Q–We have a brick house that is over 50 years old and some of the mortar joints have started to crumble with sections even falling out. I’ve been told by a bricklayer that the joints need to be repaired by tuckpointing.
The price he quoted was way too high for us to afford. But since most of the cost would be for time-consuming labor, I thought I would like to try doing the job myself.
Are there any special tools or techniques I need to know about that will make the job easier or more effective?
A–If there is a great deal of tuckpointing to do then it would be advisable to buy several specialized tools: a tuckpointing trowel, a tuckpointing chisel and a hawk (a square piece of metal or wood with a handle underneath, which is used for carrying mortar or plaster).
You will also need a small hand-held sledge hammer or other hammer suitable for striking metal.

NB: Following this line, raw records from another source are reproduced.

Computed values

Formula & Symmetry & Case & Functional & Remark & Calculated band gap [eV] & experiment \\
\hline
trigonal SbBAs$_2$ & P-3m1, no. 164 & - & DFT-HSE06 & - & 0.00 & - \\
cubic RuTe$_2$ & Pa-3, no. 205 & +2% biaxial strain in the (001) plane & B3LYP & doubtful: the step to a band edge, which was taken from another method's bands, may not hold here & 1.35 & unstrained RuTe2 (Pa-3): band gap = 0.39 eV (single crystal, optical absorption) \\
La2FeScO6 & P4/mmm & on the lattice of La2FeAlO6 & DFT-r2SCAN & - & 0.00 & - \\
monoclinic Ta$_2$AlLaO$_8$ & C2, no. 5 & - & DFT-r2SCAN & - & 3.93 & - \\
tetragonal SnCd$_2$GeAs$_4$ & I-4, no. 82 & - & DFT-PBEsol & - & 0.00 & - \\
trigonal MoTiN$_2$ & P-3m1, no. 164 & - & TPSS & - & 0.00 & - \\
orthorhombic BiAlAg$_6$ & Pmm2, no. 25 & +1.5% uniaxial strain along [010], other dimensions held & revPBE & - & 0.00 & - \\
HfSn3Se8 & Pm-3m & at 4 GPa & DFT-PBEsol & - & 0.00 & - \\
orthorhombic Zr$_2$SrBaO$_6$ & Amm2, no. 38 & +4.5% biaxial strain in the (001) plane, other dimensions held & HSE06@PBE & - & 4.77 & - \\
matlockite-type SrFCl & - & +3% uniaxial strain along [100], other dimensions held & PBE0@PBE & - & 8.14 & - \\
Sr4ZrTi3O12 & Pmmm & at 2 GPa & DFT-HSE06 & - & 3.57 & - \\
In4ScAlN6 & P3m1 & at 20 GPa & DFT-r2SCAN & - & 1.35 & - \\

Use the hammer and chisel to remove all of the old mortar that is cracking or crumbling down to a depth of at least one-half inch.
Brush out debris and dust, then clean with a light spray from a hose. Mix up some tuckpointing mortar and put a large glob onto the surface of the hawk.
Then while holding the hawk against the surface of the brick, use the tuckpointing trowel to pack the mortar tightly into the recessed joint between the bricks.
Before the mortar sets up completely, smooth off and tool the surface of the new mortar joint to match the existing mortar joints by using either a special brick-jointing tool, or the point of a small triangular trowel.
Q–When it rains heavily, water trickles in through cracks in one of my basement walls directly under one of the windows.
There is a hill behind this wall and the window is below ground level with a recessed well around it.
Should I patch the cracks in the concrete wall under the window, or should I put down drain tile to carry the ground water away?
A–I don’t think patching the cracks will solve your problem. Waterproofing the outside of this wall and installing drain tile along the footing would be the most effective, but this is expensive.
You might try diverting the ground water that runs off the hill by digging a trench uphill of the house and parallel to it. This should be at least 10 feet away from the foundation and about 12 inches deep and 12 to 18 inches wide.
Fill this trench with gravel and make sure the trench extends past the house on each side. It should also slope downward at each end so that water can easily flow out of the ends.
Water coming down off the hill will be caught in the trench and diverted around each side of the house instead of running against the basement wall.